* What the exercise asks *
Repeat exactly, and only, the lines below starting at the line that contains "16. wurtzite CdSe" and ending at the line that contains "30. Cd4Mg2SeTe5 in", inclusive of both.

* Information supplied *
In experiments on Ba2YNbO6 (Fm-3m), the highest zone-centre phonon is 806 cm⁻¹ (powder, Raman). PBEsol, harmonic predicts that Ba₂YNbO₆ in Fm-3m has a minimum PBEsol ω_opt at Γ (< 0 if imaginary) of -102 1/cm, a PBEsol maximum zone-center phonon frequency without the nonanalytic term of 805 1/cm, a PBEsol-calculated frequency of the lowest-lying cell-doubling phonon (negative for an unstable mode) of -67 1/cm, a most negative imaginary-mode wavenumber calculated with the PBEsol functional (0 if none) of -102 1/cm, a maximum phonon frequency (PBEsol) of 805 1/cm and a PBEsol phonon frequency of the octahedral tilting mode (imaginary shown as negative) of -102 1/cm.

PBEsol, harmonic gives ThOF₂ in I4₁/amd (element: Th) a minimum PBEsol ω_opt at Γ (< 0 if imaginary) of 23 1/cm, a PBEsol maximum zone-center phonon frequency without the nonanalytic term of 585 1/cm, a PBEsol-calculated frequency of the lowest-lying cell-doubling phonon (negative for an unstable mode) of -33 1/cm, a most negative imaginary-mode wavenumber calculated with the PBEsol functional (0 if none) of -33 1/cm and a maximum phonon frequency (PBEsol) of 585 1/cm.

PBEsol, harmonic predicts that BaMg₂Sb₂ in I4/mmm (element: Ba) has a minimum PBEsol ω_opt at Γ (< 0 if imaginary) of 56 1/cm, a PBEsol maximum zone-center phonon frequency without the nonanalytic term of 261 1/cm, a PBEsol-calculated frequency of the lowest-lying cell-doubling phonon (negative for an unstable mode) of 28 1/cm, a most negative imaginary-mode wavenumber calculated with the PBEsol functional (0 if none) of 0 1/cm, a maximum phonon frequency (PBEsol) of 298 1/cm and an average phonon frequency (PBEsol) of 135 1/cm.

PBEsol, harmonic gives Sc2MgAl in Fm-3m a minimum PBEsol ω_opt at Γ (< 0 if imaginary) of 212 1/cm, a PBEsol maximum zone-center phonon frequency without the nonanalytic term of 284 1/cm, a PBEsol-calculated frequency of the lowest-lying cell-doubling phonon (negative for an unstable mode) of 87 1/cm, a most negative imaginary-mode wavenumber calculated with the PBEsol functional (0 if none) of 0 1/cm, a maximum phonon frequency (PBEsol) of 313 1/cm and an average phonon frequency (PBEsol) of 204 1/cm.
--
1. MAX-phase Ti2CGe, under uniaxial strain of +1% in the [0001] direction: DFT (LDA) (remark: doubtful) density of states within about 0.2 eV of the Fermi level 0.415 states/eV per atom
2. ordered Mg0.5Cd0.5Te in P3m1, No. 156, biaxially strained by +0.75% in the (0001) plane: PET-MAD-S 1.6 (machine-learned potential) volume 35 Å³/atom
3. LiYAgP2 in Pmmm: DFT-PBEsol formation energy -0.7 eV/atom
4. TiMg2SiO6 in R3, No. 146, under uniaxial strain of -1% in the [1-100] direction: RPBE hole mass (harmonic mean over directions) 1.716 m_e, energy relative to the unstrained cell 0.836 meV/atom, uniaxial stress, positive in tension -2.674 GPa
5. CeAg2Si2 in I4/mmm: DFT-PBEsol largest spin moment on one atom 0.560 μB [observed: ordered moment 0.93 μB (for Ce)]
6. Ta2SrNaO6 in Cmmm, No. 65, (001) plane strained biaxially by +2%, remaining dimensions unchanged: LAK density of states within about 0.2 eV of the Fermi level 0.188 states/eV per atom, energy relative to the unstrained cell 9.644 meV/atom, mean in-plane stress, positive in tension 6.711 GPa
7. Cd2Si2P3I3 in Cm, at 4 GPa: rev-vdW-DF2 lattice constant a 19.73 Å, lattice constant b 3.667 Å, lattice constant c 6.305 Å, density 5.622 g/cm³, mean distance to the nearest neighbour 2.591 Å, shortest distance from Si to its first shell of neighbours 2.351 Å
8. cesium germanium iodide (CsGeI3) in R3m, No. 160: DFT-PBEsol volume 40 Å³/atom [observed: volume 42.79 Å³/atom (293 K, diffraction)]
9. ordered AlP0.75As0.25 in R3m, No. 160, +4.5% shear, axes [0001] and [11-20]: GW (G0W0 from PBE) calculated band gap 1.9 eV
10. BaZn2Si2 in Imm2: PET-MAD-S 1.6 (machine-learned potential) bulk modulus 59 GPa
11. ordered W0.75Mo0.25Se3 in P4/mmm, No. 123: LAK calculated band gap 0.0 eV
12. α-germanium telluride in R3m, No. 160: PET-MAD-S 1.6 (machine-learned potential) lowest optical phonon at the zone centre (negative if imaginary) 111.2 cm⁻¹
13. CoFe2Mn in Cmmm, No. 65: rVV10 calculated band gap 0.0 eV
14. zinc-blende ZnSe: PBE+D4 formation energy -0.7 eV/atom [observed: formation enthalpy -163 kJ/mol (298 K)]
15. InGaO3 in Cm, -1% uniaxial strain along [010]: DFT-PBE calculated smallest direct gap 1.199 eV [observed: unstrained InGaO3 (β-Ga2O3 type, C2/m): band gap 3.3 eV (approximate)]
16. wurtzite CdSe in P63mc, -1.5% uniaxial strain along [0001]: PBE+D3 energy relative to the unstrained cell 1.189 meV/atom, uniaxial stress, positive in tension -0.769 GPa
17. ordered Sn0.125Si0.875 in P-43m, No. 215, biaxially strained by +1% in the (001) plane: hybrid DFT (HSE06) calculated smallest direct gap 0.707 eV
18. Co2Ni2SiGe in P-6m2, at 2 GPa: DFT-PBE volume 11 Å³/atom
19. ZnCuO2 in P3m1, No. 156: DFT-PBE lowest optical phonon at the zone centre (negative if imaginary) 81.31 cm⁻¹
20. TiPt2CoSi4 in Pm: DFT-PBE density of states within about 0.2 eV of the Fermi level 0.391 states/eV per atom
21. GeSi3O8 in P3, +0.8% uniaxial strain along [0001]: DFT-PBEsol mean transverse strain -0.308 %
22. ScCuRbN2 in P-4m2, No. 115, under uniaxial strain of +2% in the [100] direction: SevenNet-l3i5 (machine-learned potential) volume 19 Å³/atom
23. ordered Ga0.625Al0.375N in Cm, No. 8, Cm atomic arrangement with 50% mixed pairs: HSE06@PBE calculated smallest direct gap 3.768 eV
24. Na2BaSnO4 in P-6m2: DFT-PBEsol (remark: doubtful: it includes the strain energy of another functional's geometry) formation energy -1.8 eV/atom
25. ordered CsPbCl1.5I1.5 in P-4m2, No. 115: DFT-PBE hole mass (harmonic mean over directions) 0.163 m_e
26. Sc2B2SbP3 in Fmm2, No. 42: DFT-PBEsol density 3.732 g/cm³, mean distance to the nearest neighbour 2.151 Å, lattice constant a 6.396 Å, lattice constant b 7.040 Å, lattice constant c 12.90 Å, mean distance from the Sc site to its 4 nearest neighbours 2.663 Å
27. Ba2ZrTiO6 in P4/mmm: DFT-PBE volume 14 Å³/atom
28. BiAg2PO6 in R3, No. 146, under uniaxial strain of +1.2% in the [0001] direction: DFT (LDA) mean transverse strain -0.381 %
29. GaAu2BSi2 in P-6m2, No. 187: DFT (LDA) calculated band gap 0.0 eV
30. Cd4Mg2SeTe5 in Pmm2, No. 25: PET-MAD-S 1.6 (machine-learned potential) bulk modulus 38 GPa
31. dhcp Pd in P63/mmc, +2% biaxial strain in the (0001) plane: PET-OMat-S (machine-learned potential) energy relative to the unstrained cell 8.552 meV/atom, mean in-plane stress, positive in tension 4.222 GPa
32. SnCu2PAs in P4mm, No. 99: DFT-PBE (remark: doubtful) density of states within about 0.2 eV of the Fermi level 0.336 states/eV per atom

* Written solution *
16. wurtzite CdSe in P63mc, -1.5% uniaxial strain along [0001]: PBE+D3 energy relative to the unstrained cell 1.189 meV/atom, uniaxial stress, positive in tension -0.769 GPa
17. ordered Sn0.125Si0.875 in P-43m, No. 215, biaxially strained by +1% in the (001) plane: hybrid DFT (HSE06) calculated smallest direct gap 0.707 eV
18. Co2Ni2SiGe in P-6m2, at 2 GPa: DFT-PBE volume 11 Å³/atom
19. ZnCuO2 in P3m1, No. 156: DFT-PBE lowest optical phonon at the zone centre (negative if imaginary) 81.31 cm⁻¹
20. TiPt2CoSi4 in Pm: DFT-PBE density of states within about 0.2 eV of the Fermi level 0.391 states/eV per atom
21. GeSi3O8 in P3, +0.8% uniaxial strain along [0001]: DFT-PBEsol mean transverse strain -0.308 %
22. ScCuRbN2 in P-4m2, No. 115, under uniaxial strain of +2% in the [100] direction: SevenNet-l3i5 (machine-learned potential) volume 19 Å³/atom
23. ordered Ga0.625Al0.375N in Cm, No. 8, Cm atomic arrangement with 50% mixed pairs: HSE06@PBE calculated smallest direct gap 3.768 eV
24. Na2BaSnO4 in P-6m2: DFT-PBEsol (remark: doubtful: it includes the strain energy of another functional's geometry) formation energy -1.8 eV/atom
25. ordered CsPbCl1.5I1.5 in P-4m2, No. 115: DFT-PBE hole mass (harmonic mean over directions) 0.163 m_e
26. Sc2B2SbP3 in Fmm2, No. 42: DFT-PBEsol density 3.732 g/cm³, mean distance to the nearest neighbour 2.151 Å, lattice constant a 6.396 Å, lattice constant b 7.040 Å, lattice constant c 12.90 Å, mean distance from the Sc site to its 4 nearest neighbours 2.663 Å
27. Ba2ZrTiO6 in P4/mmm: DFT-PBE volume 14 Å³/atom
28. BiAg2PO6 in R3, No. 146, under uniaxial strain of +1.2% in the [0001] direction: DFT (LDA) mean transverse strain -0.381 %
29. GaAu2BSi2 in P-6m2, No. 187: DFT (LDA) calculated band gap 0.0 eV
30. Cd4Mg2SeTe5 in Pmm2, No. 25: PET-MAD-S 1.6 (machine-learned potential) bulk modulus 38 GPa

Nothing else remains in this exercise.